China is experiencing tremendous economic growth, but this industrial expansion is at the root of many social and environmental problems. Water is one of the critical issues because, while China ranks fourth in the world for renewable water resources, its large population and increasing industrial consumption are placing very heavy demands on this resource. Good water management systems are therefore key to future growth and prosperity, and the adoption of high-quality pipeline materials and the use of modern installation techniques are an important element of that.

The coastal city of Xiamen, which lies in the southern part of Fujian province, was one of the four original special economic zones in China. This stimulated considerable growth, and today it has a population of nearly three million. In recent years Xiamen has received a number of environmental awards and become established as a major tourist centre.

A short distance off the coast, in the mouth of Xiamen Bay, is a group of small Taiwan-administered islands called Quemoy (also known as Jinmen Islands). Their population of just over 80,000 earns a living mainly from farming and because the islands have no natural source of water, other possibilities are limited.

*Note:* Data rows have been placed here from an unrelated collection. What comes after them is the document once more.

Within DFT (r2SCAN), the Sc-Ni-Rh-Au compound Sc4NiRh2Au [R-3m] is found to have an absorption cross section per particle volume (C_abs/V) for a small sphere immersed in water, 400 to 700 nm of 23 μm²/μm³ and an absorption cross section per particle volume (C_abs/V) for a small sphere immersed in water, 700 to 1350 nm of 7.8 μm²/μm³.
Within DFT (r2SCAN), the La-Rh-Zn compound LaRhZn3 [P2_1/m] is found to have an absorption cross section per particle volume (C_abs/V) for a small sphere immersed in water, 400 to 700 nm of 15 μm²/μm³ and an absorption cross section per particle volume (C_abs/V) for a small sphere immersed in water, 700 to 1350 nm of 5.1 μm²/μm³.
the Pt-Cu compound Pt4Cu3 [C2/m] was studied in DFT (r2SCAN), where its absorption cross section per particle volume (C_abs/V) for a small sphere immersed in water, 400 to 700 nm equals 15 μm²/μm³ and its absorption cross section per particle volume (C_abs/V) for a small sphere immersed in water, 700 to 1350 nm equals 2.8 μm²/μm³.
Ti2PdP2 (titanium palladium phosphide) [P6_3/mmc] was studied in DFT (r2SCAN), where its absorption cross section per particle volume (C_abs/V) for a small sphere immersed in water, 400 to 700 nm equals 16 μm²/μm³ and its absorption cross section per particle volume (C_abs/V) for a small sphere immersed in water, 700 to 1350 nm equals 5.1 μm²/μm³.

With HSE06 hybrid DFT, we obtain for the (100) facet of Mn₂CrGeN in I4/mcm (7.8 Å thick film) (remark: doubtful) a work function φ of 3.28 eV.
With HSE06 hybrid DFT, we obtain for the (0001) facet of Rh₃In₄ in R3̄m (7.2 Å thick film) a work function φ of 4.06 eV.
With r2SCAN meta-GGA, we obtain for a (110)-oriented slab of SrZrPt₂ (roughly 10 angstroms thick, using the ordered phase's crystallographic axes, outermost strontium atoms replaced by lanthanum) a work function φ of 3.12 eV.
With DFT (PBEsol), we obtain for the (112̄0) facet of LaAuSi in P6̄m2 (6.5 Å thick film) a work function φ of 3.81 eV.
Calculations on the (010) facet of Ir₃B₂ in Fdd2 (9.0 Å thick film) with DFT (PBEsol) yield a work function φ of 5.28 eV.
With WC, we obtain for a (100) film of Ti2ZnAl3 (about 8 Å thick (on the ordered crystal's own axes), with Ga for the outermost Al) a work function φ of 3.79 eV.
With mBEEF, we obtain for the (110) facet of RuIr₅ in P4/mmm (3.8 Å thick film) a work function φ of 5.81 eV.
With r2SCAN meta-GGA, we obtain for the (101) facet of Fe₅Co₄Pd in P4/m (10.4 Å thick film) a work function φ of 4.13 eV.
Calculations on a (110)-oriented slab of K₂CuO₂ (roughly 11 angstroms thick, using the ordered phase's crystallographic axes, outermost copper atoms replaced by nickel) with DFT (PBEsol) yield a work function φ of 3.93 eV.
With DFT-LDA, we obtain for the (001) surface of Sc3Se2S2 in C2/m (6.4 Å film) a work function φ of 4.56 eV.
Calculations on a (001)-oriented slab of NiCuTe (roughly 12 angstroms thick, using the ordered phase's crystallographic axes, outermost copper atoms replaced by silver) with rVV10 yield a work function φ of 4.38 eV.
With DFT-LDA, we obtain for the (100) facet of Y₂HfRh₂ in P4/mbm (13.9 Å thick film) a work function φ of 3.48 eV.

Simulation summary

Pb2MgSbBi in Cmc2_1 | MACE-MPA-0 (machine-learned potential) | volume per atom 32.8 Å^3/atom
AuPd2CuSn2 in P3m1 | HSE | volume per atom 17.0 Å^3/atom
body-centered cubic Nb | PET-MAD-S 1.6 (machine-learned potential) | volume per atom 18.2 Å^3/atom [experiment: volume = 18.07 Å³/atom (diffraction)]
Rh7Ir in Fm-3m | mBEEF | volume per atom 13.5 Å^3/atom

Calculated properties

crystal  symmetry  system  method  remark  result  measured
tetragonal K2PbSnBr6 (potassium lead tin bromide)  P4/mmm, no. 123  at 2 GPa  PBE  -  lattice constant a 5.757 Å; lattice constant c 11.51 Å; density 3.848 g/cm³; mean distance to the nearest neighbour 3.096 Å; shortest distance from Sn to its first shell of neighbours 2.840 Å; longest distance from Sn to its first shell of neighbours 2.878 Å  -
hexagonal Nb4MnS8 (niobium manganese sulfide)  P6_3/mmc, no. 194  -  PBEsol  not the ground state  lattice constant a 6.600 Å; lattice constant c 11.79 Å; density 5.102 g/cm³; mean distance to the nearest neighbour 2.404 Å  a = 6.656, c = 12.459 Å (diffraction); Mn0.25NbS2 (alloy, hexagonal, P63/mmc): density 4.65 g/cm³
trigonal WMo7N8 (tungsten molybdenum nitride)  P3m1, no. 156  -  PBE  -  lattice constant a 5.751 Å; lattice constant c 5.674 Å; density 9.885 g/cm³; mean distance to the nearest neighbour 2.150 Å  -
tetragonal Cs4CuVF8 (cesium copper vanadium fluoride)  I4/mcm, no. 140  -  PBE+U  -  lattice constant a 6.221 Å; lattice constant c 29.42 Å  -
tetragonal Al2CoCu intermetallic  P4/mmm, no. 123  [110] axis strained uniaxially by +2.4%  PBEsol  -  lattice constant a 2.883 Å; lattice constant c 5.851 Å; density 6.024 g/cm³; mean distance to the nearest neighbour 2.471 Å; shortest distance from Co to its first shell of neighbours 2.446 Å; longest distance from Co to its first shell of neighbours 2.477 Å  -
monoclinic In2GaAlP4 (indium gallium aluminum phosphide)  Cm, no. 8  -  r2SCAN  -  lattice constant a 13.30 Å; lattice constant b 4.010 Å; lattice constant c 6.975 Å; density 4.079 g/cm³; mean distance to the nearest neighbour 2.412 Å; β of the conventional cell 99.89 °  -
PbSO3  P21/m  -  PBEsol  -  lattice constant a 4.476 Å; lattice constant b 5.318 Å; lattice constant c 6.303 Å; density 6.605 g/cm³; mean distance to the nearest neighbour 1.749 Å; β of the conventional cell 105.7 °  a = 4.542, b = 5.333, c = 6.413 Å (single crystal, X-ray diffraction, on the paper's own axes), density 6.456 g/cm³ (scotlandite, calculated from X-ray cell)
CaCeFe2O6  R32  at 2 GPa  PBEsol  -  lattice constant a 5.359 Å; lattice constant c 12.69 Å; density 6.124 g/cm³; mean distance to the nearest neighbour 1.987 Å; shortest distance from O to its first shell of neighbours 1.901 Å; longest distance from O to its first shell of neighbours 1.926 Å  -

Computed values

Crystal; System; Functional; Remark; Result
monoanion [ZrF₅(H₂O)]⁻ in water solution; octahedral, S = 0; B3LYP-D4/C-PCM with no outer waters; -; "shortest bond length from Zr to F 1.981 Å; longest bond length from Zr to F 2.017 Å; bond length from Zr to water 2.325 Å"
am-SiO₂ with a surface OH concentration of 4.1 per nm²; "surface O atom (bonded to H and Si, and to Hf of the adsorbate; 0.3 Å below the adsorbate-free surface's top heavy atom) beside the adsorbed product of the step (O)2HfCl2* + H2O → (O)2HfCl(OH)* + HCl (earlier: HfCl4 binds at O-H and loses Cl as HCl, then the grafted group loses Cl as HCl to another O-H), 0.69 nm⁻² coverage"; r2SCAN+rVV10; "one small patch, and a learned potential made the glass; the surface is metastable, as it has a lower form; the product may have lower forms"; "bond length O-H 0.97 Å; bond length O-Si 1.68 Å; bond length O-Hf (to the adsorbate) 2.41 Å"
I41/amd TiO₂ (anatase) as a freestanding (112) slab 6 cation layers thick; NH₃ adsorbed on both faces, 1 per 29 Å² on each; r2SCAN+rVV10; not checked against measurements; "spacing between cation layers 1 and 2 (counted from the surface, mean of both faces) 2.287 Å; spacing between cation layers 2 and 3 (counted from the surface, mean of both faces) 2.324 Å; spacing between cation layers 3 and 4 (counted from the surface, mean of both faces) 2.317 Å"
In-Ga-Zn oxide (amorphous, 1:3:2 metal atomic ratio); Ga atom (bonded to 4 O at 1.81 to 1.91 Å), pristine, quenched model 4; LAK on r2SCAN geometries; "such values missed their lab check; a learned potential made the glass; the sign means little, as η is near 1"; quadrupole coupling C_Q of ⁷¹Ga -15.0 MHz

compound	space group	system	functional	calculated VBM–CBM gap [eV]
Ge2Sn3C3	Pm	+0.75% uniaxial strain along [100]	DFT-HSE06	0.0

Y2MoO6 (P2/c, no. 13)
functional: r2SCAN+U
ΔH_f: -3.17 eV/atom

Mg6Pt5H7 (C2/m, no. 12)
functional: r²SCAN
G: 44 GPa
Young's modulus E: 116 GPa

First-principles data

crystal & system & theory & remark & average defect-induced change in the initial-state O 1s binding energy of the same atoms [eV] \\
\hline
a-InGaZnO4 model prepared by cooling at 270 K/ps & 12 O atoms (those within 4 Å of the defect) at an O vacancy (charge +2; the missing O was bonded to 1 In, 1 Ga and 2 Zn; nearest metals In at 2.2 Å, Ga at 2.4 Å, Zn at 2.4 Å, Zn at 2.5 Å and In at 3.6 Å) & r²SCAN & not checked against measurements; a learned potential made the glass; without the cell's charged background, about 0.2 eV higher per unit of positive charge & 0.19 \\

Calculated properties

Experimentally, Ag (Fm-3m) has a volume of 17.06 Å³/atom (diffraction). MACE-MPA-0 (machine-learned potential) predicts that Ag (R-3m) has a mean atomic volume of 18.0 Å³ per atom. PET-MAD-S 1.6 (machine-learned potential) gives monoclinic VTiGeSi3 (C2) a mean atomic volume of 13.6 Å³ per atom. PBE gives tetragonal Ge5S2SeTe2 (I4mm) a mean atomic volume of 24.4 Å³ per atom. Measurements on Li6NBr3 (Fm-3m) find a volume of 17.59 Å³/atom (diffraction). LDA predicts that Li6NBr3 (I4/m) (started as Cm) has a mean atomic volume of 16.2 Å³ per atom. rSCAN gives tetragonal In2GaAs3 (I-4m2) a mean atomic volume of 26.5 Å³ per atom. EAM (force field) gives orthorhombic TiCuAl2 (Imm2) (remark: doubtful: it relaxed to a cell whose proportions differ from the given one's by over 8%) a mean atomic volume of 16.0 Å³ per atom. PET-MAD-S 1.6+D3(BJ) (machine-learned potential) predicts that trigonal ordered SnS1.5Se0.5 (P3m1) has a mean atomic volume of 23.8 Å³ per atom. PBEsol gives rhombohedral MnCoSn2O6 (R3) a mean atomic volume of 11.5 Å³ per atom. SevenNet-l3i5 (machine-learned potential) gives monoclinic FeCdSb2S2 (Pm) a mean atomic volume of 21.0 Å³ per atom. MACE-MPA-0 (machine-learned potential) gives tetragonal Pb2SnTiO6 (P4/mmm) a mean atomic volume of 13.2 Å³ per atom. Measurements on unstrained ReO3 (Pm-3m) find a volume of 13.02 Å³/atom (diffraction). PBEsol gives cubic ReO3 (+1.5% biaxial strain in the (110) plane) a mean atomic volume of 13.6 Å³ per atom. PBE gives orthorhombic ordered Sn0.75Si0.25O2 (Cmmm) a mean atomic volume of 11.3 Å³ per atom. PBE+D3(BJ) predicts that monoclinic WCl2Br2 (Cm) (at 3 GPa) has a mean atomic volume of 22.7 Å³ per atom. PBE predicts that La2CaSnO6 (R-3) has a mean atomic volume of 15.0 Å³ per atom. PBEsol predicts that Cs2AgYCl6 (Fm-3m) has a mean atomic volume of 29.5 Å³ per atom. SevenNet-l3i5 (machine-learned potential) predicts that tetragonal Sr2PbTiO6 (P4mm) has a mean atomic volume of 15.1 Å³ per atom. PBE gives HfTaNb2N4 (P-6m2) (P-6m2 order with 20% unlike pairs) a mean atomic volume of 11.0 Å³ per atom. PBEsol predicts that GeSi2O6 (C222) (at 8 GPa) has a mean atomic volume of 13.7 Å³ per atom. rSCAN predicts that TaP (I41md) (-1.6% uniaxial strain along [100]) has a mean atomic volume of 15.6 Å³ per atom. PBE predicts that PbCaTi2O6 (P4/mmm) has a mean atomic volume of 12.1 Å³ per atom. PBEsol gives trigonal Cd4SSe2Te (P3m1) (P3m1 order with 40% unlike pairs) a mean atomic volume of 28.8 Å³ per atom. PBE gives monoclinic CSi7 (Pm) a mean atomic volume of 17.6 Å³ per atom. PBE+D3(BJ) predicts that trigonal ReSeTe (P-3m1) has a mean atomic volume of 21.3 Å³ per atom. rVV10 predicts that monoclinic Sn5Cd3O8 (Cm) (+1.2% biaxial strain in the (001) plane) has a mean atomic volume of 18.4 Å³ per atom. PBEsol gives rhombohedral ordered Mg0.75Zn0.25O (R-3m) (-0.5% uniaxial strain along [0001]) a mean atomic volume of 9.5 Å³ per atom. PBE predicts that orthorhombic ordered Cd0.25Zn0.75 (Pmm2) (-0.8% uniaxial strain along [010]) has a mean atomic volume of 17.2 Å³ per atom. PBE predicts that tetragonal NbRu2Co (P4/mmm) has a mean atomic volume of 13.9 Å³ per atom. PBEsol predicts that Sn2CGe (Pmn21) has a mean atomic volume of 21.4 Å³ per atom. PET-OMAD-S (machine-learned potential) predicts that trigonal Sn2SbAuTe5 (P3m1) has a mean atomic volume of 28.7 Å³ per atom. PBE predicts that Nb4AsP3 (Fdd2) has a mean atomic volume of 16.5 Å³ per atom. As measured, LiFePO4 (Pnma) has a volume of 10.41 Å³/atom (diffraction). PBE+U predicts that alpha-LiFePO4 has a mean atomic volume of 10.8 Å³ per atom. PBE gives RuPbGeTaO6 (F-43m) a mean atomic volume of 12.7 Å³ per atom.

Fresh water delivery solution

To help provide a solution to this problem, the Municipal Government of Xiamen, while drawing up a plan to construct a subsea fresh water pipeline from the city’s water treatment plant across the Xiamen bay to its newly built residential areas, included an undersea extension of the pipeline to serve the needs of Quemoy. Because of the importance of the project, the general manager of the Xiamen Water Group was designated the project’s leader.

In March of 2007 construction began on the first part of the project linking Xiamen to the new residential areas of the city. A special railway was built to transfer the required 12.6 km of 800 mm diameter polyethylene pipe sections from the work site to the sea. The pipeline was floated out to sea and, with the help of a number of small boats, was positioned above a pre-cut trench in the seabed and then lowered into it.

The initial project design was based upon the use of a 1200 mm pipeline until the Shanghai pipe producer Chinaust Plastics, supported by Borouge, proposed the alternative of twin 800 mm and 560 mm diameter polyethylene lines. The benefits of lightweight, non-corrodible PE pipelines for submarine installation were extremely signifi cant and after a feasibility study, the revised scheme was accepted by the design institute and the Xiamen Water Company.

The next step, now underway, is connecting the Xiamen water supply to Quemoy via 7 km of twin 560 mm diameter pipes.

Long-term water supply line security

Chinaust Plastics of Shanghai produced all the pipes to construct the submarine pipelines. To provide the greatest security for this high-profile project, the highest quality raw material was selected - BorSafe™ PE100 from Borouge.

The long-term durability of submarine pipelines is of paramount importance to ensure supply line security and avoid the difficulty and high costs of repair. Supported by a feasibility study, this persuaded the Xiamen Water Company to choose polyethylene pipelines, which are completely resistant to corrosion caused by seawater.

Resolving technical challenges

The project design was based on the use of twin 800 mm pipelines under the Xiamen Bay and twin 560 mm submarine pipelines from Xiamen to Quemoy. The pipes were butt welded in 300 m strings, winched forward and welded to the previous sections and then floated out to sea to be submerged in-place.

The project has created much interest in China. It demonstrates the ability of polyethylene pipe materials to cope with difficult installation and in-service environmental conditions in a highly cost effective way. Based on the success of the scheme, Chinaust and Borouge are confident that there will be many more future projects of this type in China.